[What is required]: Please return only the lines from the one holding "in the (010)" through the one holding "strain along [110]", exactly as they appear in the records below, both ends included.

[Extracted material]:
DFT results

formula  symmetry  system  method  result  measured
AlCuIrTa  F-43m  -  DFT (r2SCAN)  cell length a 6.157 Å; ρ_calc 13.20 g/cc; nearest-neighbor distance averaged over all atoms 2.666 Å  -
L12 PtFe3  Pm-3m  -1.5% biaxial strain in the (111) plane  DFT (r2SCAN)  cell length a 3.739 Å; ρ_calc 11.53 g/cc; nearest-neighbor distance averaged over all atoms 2.608 Å; shortest Fe–X distance (X in the first shell) 2.608 Å; largest Fe–ligand distance in the first coordination shell 2.680 Å; out-of-plane strain normal to (111) 2.543 %  unstrained PtFe3 (Pm-3m): a = 3.727 Å
ZnHgS2  Pna21  -  DFT (r2SCAN)  cell length a 6.877 Å; b-axis length 8.001 Å; lattice constant c 6.548 Å; ρ_calc 6.086 g/cc; nearest-neighbor distance averaged over all atoms 2.389 Å; average distance between S and its 4 nearest neighbours 2.451 Å  -
delafossite AlCuO2  R-3m  -  DFT (r2SCAN)  cell length a 2.843 Å; lattice constant c 16.97 Å; ρ_calc 5.138 g/cc; nearest-neighbor distance averaged over all atoms 1.875 Å; shortest Cu–X distance (X in the first shell) 1.866 Å; largest Cu–ligand distance in the first coordination shell 1.866 Å  a = 2.86 Å (delafossite), density 5.104 g/cm³ (rhombohedral, X-ray)
In3NPAs  P3m1  at 4 GPa  DFT (r2SCAN)  cell length a 3.934 Å; lattice constant c 9.810 Å; ρ_calc 5.865 g/cc; nearest-neighbor distance averaged over all atoms 2.345 Å; shortest As–X distance (X in the first shell) 2.529 Å; largest As–ligand distance in the first coordination shell 2.571 Å  -
ZnHg2Se3  P3m1  at 2 GPa  DFT (PBEsol)  cell length a 4.157 Å; lattice constant c 10.30 Å; ρ_calc 7.576 g/cc; nearest-neighbor distance averaged over all atoms 2.517 Å; shortest Hg–X distance (X in the first shell) 2.591 Å; largest Hg–ligand distance in the first coordination shell 2.610 Å  -
WNb3O8  Pm-3m  +0.8% uniaxial strain along [111]  DFT (r2SCAN)  cell length a 4.957 Å; ρ_calc 8.052 g/cc; nearest-neighbor distance averaged over all atoms 2.117 Å; shortest W–X distance (X in the first shell) 2.102 Å; largest W–ligand distance in the first coordination shell 2.109 Å; mean ε_trans -0.337 %  -
Zn2CdMg2Se5  R3m  +0.5% biaxial strain in the (0001) plane  DFT (r2SCAN)  cell length a 4.165 Å; lattice constant c 50.87 Å; ρ_calc 4.476 g/cc; nearest-neighbor distance averaged over all atoms 2.518 Å; shortest Se–X distance (X in the first shell) 2.450 Å; largest Se–ligand distance in the first coordination shell 2.644 Å  -
La6MoO12  R-3  -  hybrid DFT (HSE06)  cell length a 10.26 Å; lattice constant c 9.916 Å; ρ_calc 6.175 g/cc; nearest-neighbor distance averaged over all atoms 2.180 Å  -
chalcopyrite ZnGeP2  -  +1% biaxial strain in the (110) plane  DFT (r2SCAN)  cell length a 5.461 Å; lattice constant c 10.84 Å; ρ_calc 4.110 g/cc; nearest-neighbor distance averaged over all atoms 2.346 Å; shortest Zn–X distance (X in the first shell) 2.366 Å; largest Zn–ligand distance in the first coordination shell 2.379 Å  unstrained ZnGeP2 (I-42d): a = 5.465 Å; unstrained ZnGeP2 (chalcopyrite, I-42d): density 4.17 g/cm³
AgBaP  P-6m2  -  hybrid DFT (HSE06)  cell length a 4.467 Å; lattice constant c 4.551 Å; ρ_calc 5.830 g/cc; nearest-neighbor distance averaged over all atoms 2.866 Å; shortest P–X distance (X in the first shell) 2.579 Å; largest P–ligand distance in the first coordination shell 2.579 Å  -
ZnHg2BeTe4  R3m  -  DFT (r2SCAN)  cell length a 4.393 Å; lattice constant c 43.68 Å; ρ_calc 6.727 g/cc; nearest-neighbor distance averaged over all atoms 2.640 Å; shortest Te–X distance (X in the first shell) 2.437 Å; largest Te–ligand distance in the first coordination shell 2.804 Å  -
TaZrSi  I4/mmm  -  DFT (r2SCAN)  cell length a 3.844 Å; lattice constant c 14.73 Å; ρ_calc 9.159 g/cc; nearest-neighbor distance averaged over all atoms 2.751 Å; shortest Si–X distance (X in the first shell) 2.736 Å; largest Si–ligand distance in the first coordination shell 2.806 Å  -
Zr3MgN  Pmmm  at 4 GPa  DFT (r2SCAN)  cell length a 3.289 Å; b-axis length 4.388 Å; lattice constant c 6.391 Å; ρ_calc 5.617 g/cc; nearest-neighbor distance averaged over all atoms 2.411 Å; shortest Zr–X distance (X in the first shell) 2.194 Å  -
SnGeSi  C2/m  -2.4% biaxial strain in the (100) plane  DFT (r2SCAN)  cell length a 13.84 Å; b-axis length 4.046 Å; lattice constant c 5.770 Å; ρ_calc 4.943 g/cc; nearest-neighbor distance averaged over all atoms 2.452 Å; shortest Sn–X distance (X in the first shell) 2.579 Å  -
Nb2PdS4Se2  C2/m  -1% uniaxial strain along [010]  r2SCAN+D3(BJ)  cell length a 12.17 Å; b-axis length 3.268 Å; lattice constant c 9.966 Å; ρ_calc 5.339 g/cc; nearest-neighbor distance averaged over all atoms 2.424 Å; shortest Nb–X distance (X in the first shell) 2.470 Å  -
Ga2AlLa3Ca3Si3  C2  -  DFT (r2SCAN)  cell length a 9.395 Å; b-axis length 11.22 Å; lattice constant c 6.143 Å; ρ_calc 4.143 g/cc; nearest-neighbor distance averaged over all atoms 2.861 Å; angle between the a and c axes of the conventional cell 102.8 degrees  -
Cu2CaSiS4  I-42m  -  DFT (r2SCAN)  cell length a 5.876 Å; ρ_calc 3.429 g/cc; nearest-neighbor distance averaged over all atoms 2.257 Å  -
ZnCdMg2Se4  Cm  -  DFT (r2SCAN)  cell length a 15.48 Å; b-axis length 4.188 Å; lattice constant c 7.254 Å; ρ_calc 4.328 g/cc; nearest-neighbor distance averaged over all atoms 2.526 Å; angle between the a and c axes of the conventional cell 117.7 degrees  -
orthorhombic tridymite (SiO2)  C2221  +0.8% uniaxial strain along [100]  hybrid DFT (HSE06)  cell length a 5.070 Å; b-axis length 8.849 Å; lattice constant c 8.386 Å; ρ_calc 2.122 g/cc; nearest-neighbor distance averaged over all atoms 1.605 Å; shortest Si–X distance (X in the first shell) 1.602 Å  SiO2 (C2221): a = 5.034, b = 8.755, c = 8.212 Å (diffraction, on the paper's own axes); unstrained SiO2 (α-tridymite, C2221): density 2.26 g/cm³ (natural mineral)
InTe  R-3m  -1.6% biaxial strain in the (0001) plane  r2SCAN+D3(BJ)  cell length a 4.255 Å; lattice constant c 27.04 Å; ρ_calc 5.697 g/cc; nearest-neighbor distance averaged over all atoms 2.804 Å; shortest Te–X distance (X in the first shell) 2.834 Å; largest Te–ligand distance in the first coordination shell 2.834 Å  unstrained InTe (tetragonal, I4/mcm): density 6.29 g/cm³
PNO  I212121  +2% biaxial strain in the (010) plane  DFT (r2SCAN)  cell length a 4.529 Å; b-axis length 4.769 Å; lattice constant c 7.155 Å; ρ_calc 2.621 g/cc; nearest-neighbor distance averaged over all atoms 1.572 Å; shortest O–X distance (X in the first shell) 1.599 Å  -
PdPtCo2Si2  P4mm  +0.75% uniaxial strain along [110]  DFT (r2SCAN)  cell length a 3.571 Å; lattice constant c 5.921 Å; ρ_calc 10.46 g/cc; nearest-neighbor distance averaged over all atoms 2.293 Å; shortest Pd–X distance (X in the first shell) 2.363 Å; largest Pd–ligand distance in the first coordination shell 2.985 Å  -
In4RbI5  I4/m  -  hybrid DFT (HSE06)  cell length a 11.26 Å; lattice constant c 7.125 Å; ρ_calc 4.335 g/cc; nearest-neighbor distance averaged over all atoms 3.490 Å; shortest Rb–X distance (X in the first shell) 3.562 Å; largest Rb–ligand distance in the first coordination shell 3.669 Å  -
Al2Ga2N3P  Cmm2  +0.5% biaxial strain in the (001) plane  DFT (r2SCAN)  cell length a 6.645 Å; b-axis length 6.738 Å; lattice constant c 4.657 Å; ρ_calc 4.243 g/cc; nearest-neighbor distance averaged over all atoms 1.997 Å; shortest P–X distance (X in the first shell) 2.197 Å  -
PdV2  P4/nmm  at 6 GPa  DFT (r2SCAN)  cell length a 2.943 Å; lattice constant c 9.285 Å; ρ_calc 8.601 g/cc; nearest-neighbor distance averaged over all atoms 2.546 Å; shortest Pd–X distance (X in the first shell) 2.562 Å; largest Pd–ligand distance in the first coordination shell 2.963 Å  -
BaPbO3  R-3  -  DFT (r2SCAN)  cell length a 5.929 Å; lattice constant c 17.23 Å; ρ_calc 7.456 g/cc; nearest-neighbor distance averaged over all atoms 2.262 Å  BaPbO3 (perovskite type): density 8.352 g/cm³ (X-ray cell volume)
Sb2Se2Te  R-3m  at 1.5 GPa  r2SCAN+D3(BJ)  cell length a 4.081 Å; lattice constant c 28.77 Å; ρ_calc 6.351 g/cc; nearest-neighbor distance averaged over all atoms 2.859 Å; shortest Te–X distance (X in the first shell) 3.117 Å; largest Te–ligand distance in the first coordination shell 3.117 Å  Sb2Se2Te (hexagonal, R-3m) at ambient pressure: a = 4.12, c = 29.5 Å (single crystal, approximate, end of single-phase solid solution range)
AgPtCa6  Amm2  +1.5% uniaxial strain along [010]  DFT (r2SCAN)  cell length a 9.520 Å; b-axis length 4.231 Å; lattice constant c 12.91 Å; ρ_calc 3.470 g/cc; nearest-neighbor distance averaged over all atoms 3.069 Å; shortest Ag–X distance (X in the first shell) 3.136 Å  -
AgMn2InTe4  I-42m  +1.5% biaxial strain in the (001) plane  hybrid DFT (HSE06)  cell length a 6.565 Å; lattice constant c 12.46 Å; ρ_calc 5.212 g/cc; nearest-neighbor distance averaged over all atoms 2.783 Å; shortest In–X distance (X in the first shell) 2.811 Å; largest In–ligand distance in the first coordination shell 2.811 Å  -
In2CaSe4  I422  -  DFT (r2SCAN)  cell length a 7.657 Å; lattice constant c 6.685 Å; ρ_calc 4.963 g/cc; nearest-neighbor distance averaged over all atoms 2.699 Å  -
ZnMgS2  Pna21  -  DFT (r2SCAN)  cell length a 6.775 Å; b-axis length 7.841 Å; lattice constant c 6.362 Å; ρ_calc 3.023 g/cc; nearest-neighbor distance averaged over all atoms 2.364 Å; shortest Mg–X distance (X in the first shell) 2.439 Å  -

[Answer section]:
PNO  I212121  +2% biaxial strain in the (010) plane  DFT (r2SCAN)  cell length a 4.529 Å; b-axis length 4.769 Å; lattice constant c 7.155 Å; ρ_calc 2.621 g/cc; nearest-neighbor distance averaged over all atoms 1.572 Å; shortest O–X distance (X in the first shell) 1.599 Å  -
PdPtCo2Si2  P4mm  +0.75% uniaxial strain along [110]  DFT (r2SCAN)  cell length a 3.571 Å; lattice constant c 5.921 Å; ρ_calc 10.46 g/cc; nearest-neighbor distance averaged over all atoms 2.293 Å; shortest Pd–X distance (X in the first shell) 2.363 Å; largest Pd–ligand distance in the first coordination shell 2.985 Å  -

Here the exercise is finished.